Work instructions: The listing below is to be output in its exact form.

Supplied data:
Simulation summary

Compound  Space group  Case  Theory  Remark  Result  experimental value
monoclinic GaTe  -  isolated sheet, 2-layer slab  HSE06@PBE  -  calculated lowest direct band-gap energy E_dir 1.988 eV  GaTe (C2/m): band gap 1.67 eV (nanostructure, 4 layers, room-temperature photoluminescence peak)
Pb3ZrTi2O9  Pm, #6  point defect Hf_Ti (5-fold site), substitution level 1/4  r²SCAN  doubtful: it includes the strain energy of another functional's geometry  energy of substitution -1.35 eV  -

Answer to this problem:
Simulation summary

Compound  Space group  Case  Theory  Remark  Result  experimental value
monoclinic GaTe  -  isolated sheet, 2-layer slab  HSE06@PBE  -  calculated lowest direct band-gap energy E_dir 1.988 eV  GaTe (C2/m): band gap 1.67 eV (nanostructure, 4 layers, room-temperature photoluminescence peak)
Pb3ZrTi2O9  Pm, #6  point defect Hf_Ti (5-fold site), substitution level 1/4  r²SCAN  doubtful: it includes the strain energy of another functional's geometry  energy of substitution -1.35 eV  -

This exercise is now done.